Cuba: His Cuba visit caps the century's run from atheism to liberation by faith in God.

January 21, 1998|GEORGE WEIGEL | George Weigel, a senior fellow of the Ethics and Public Policy Center in Washington, is writing a biography of Pope John Paul II

Pope John Paul II's visit to Cuba is, from his point of view, a pastoral pilgrimage aimed at strengthening the Catholic Church for whatever future lies ahead of it. The Cuban government, for its part, invited the pope as part of its effort to reintegrate Cuba into the life of the Western hemisphere. Immediate interests, ecclesiastical and political, will be in play throughout the week.

But if we widen the analytic lens, the papal pilgrimage looks rather more dramatic. For this will be perhaps the final act in the great ideological drama of the 20th century, the conflict between atheistic humanism and Christian humanism.

Christianity entered the ancient world proclaiming the liberation of humanity from the clutches of fate through the power of a creating, redeeming God. Atheistic humanism, a genuine novelty when it emerged in the 19th century, insisted that the opposite was true: God was a yoke, not a liberator, and humanity would be redeemed by its own heroic efforts to perfect the world. This vision of human self-redemption so permeated European intellectual elites that, 100 years ago, it was widely agreed that the 20th century would see religion withering away. A maturing humanity would put aside its childish need for the fantasy called "God" and grow up.

Communism was one expression of atheistic humanism. As it worked itself out historically, communism became many things: a form of revolutionary politics, an economic model, a method of social control. Socially, economically, indeed humanistically, communism was a catastrophic failure. But why is that so hard for some to admit?

Perhaps it has something to do with the fact that communism retained the formal aspects of a religion. It had a doctrine of salvation and a theory of the "last things:" redemption through the dictatorship of the proletariat, which would mark the end of history. It had rituals, such as May Day and party congresses. It had an ethic: The revolution justified the means to its accomplishment. It even had an apostolic succession by which leaders legitimized their power; in Cuba's case, the orthodox line ran from Marx to Lenin to Castro. Despite its manifold failures, communism remained powerfully attractive, especially to intellectuals, because it addressed the enduring human need for redemption in a quasi-religious way.

Communism's collapse has forced the question of whether atheistic humanism isn't a contradiction in terms. Its intentions may have been noble, but a humanism that rejects God and scorns a transcendent horizon for human aspiration seems condemned to turn on itself. A world without windows or doors becomes suffocating, disorienting and dehumanizing. That was the world of Lenin's Lubyanka Prison and Stalin's Gulag Archipelago. That is the world from which Cubans have fled for almost four decades.

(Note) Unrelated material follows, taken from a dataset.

Computed values

formula & space group & case & theory & remark & result \\
\hline
HfAl & Cmcm & 0.2 at.% excess Al & r2SCAN + dilute-defect thermodynamics & this method missed its lab check on diffusion in compounds; a lower path may exist & Q_eff ∥ c (300 °C, Al antisite-vacancy pair, formation + migration) 3.92 eV; Q2V,eff (∥ c, 300 °C), E_f,2V + Em,2V 5.65 eV \\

G.K. Chesterton used to say that when a man ceased to believe in God, he didn't believe in nothing, he believed in anything. Communism illustrates the point nicely. Communism began by affirming the human possibility in history; it ended up building history's most lethal slaughterhouses and justified them in the name of human redemption. That was a lie, but it wasn't a bald lie. It was a lie based on a delusion. When a man stops believing in God, he really will believe anything.

John Paul II comes to Cuba as the embodiment of an alternative humanism, Christian humanism. Dismissed as an absurdity 100 years ago, Christian humanism is one of the most powerful culture-shaping forces in a world on the edge of a new millennium. As articulated by John Paul II, it was instrumental in the collapse of European communism, in Latin America's transition to democracy and in the Philippines' "People Power" revolution. In each, Christian humanism defeated the often overwhelming material power of its opponent. Why? Because a vision of human dignity rooted in man's creation by God and redemption by Christ proved stronger than an ultramundane conception of the human person, human community and human destiny.

Atheistic humanism claimed that Christianity's God was alienating and disempowered human beings. The Christian humanism that John Paul II will preach in Cuba has disproved that claim empirically. Christian humanism is liberating; biblical faith makes a genuine freedom possible. That will be one of the great truths of the 21st century. Meanwhile, the 20th draws to a close with the list of signatories growing longer on atheistic humanism's instrument of surrender.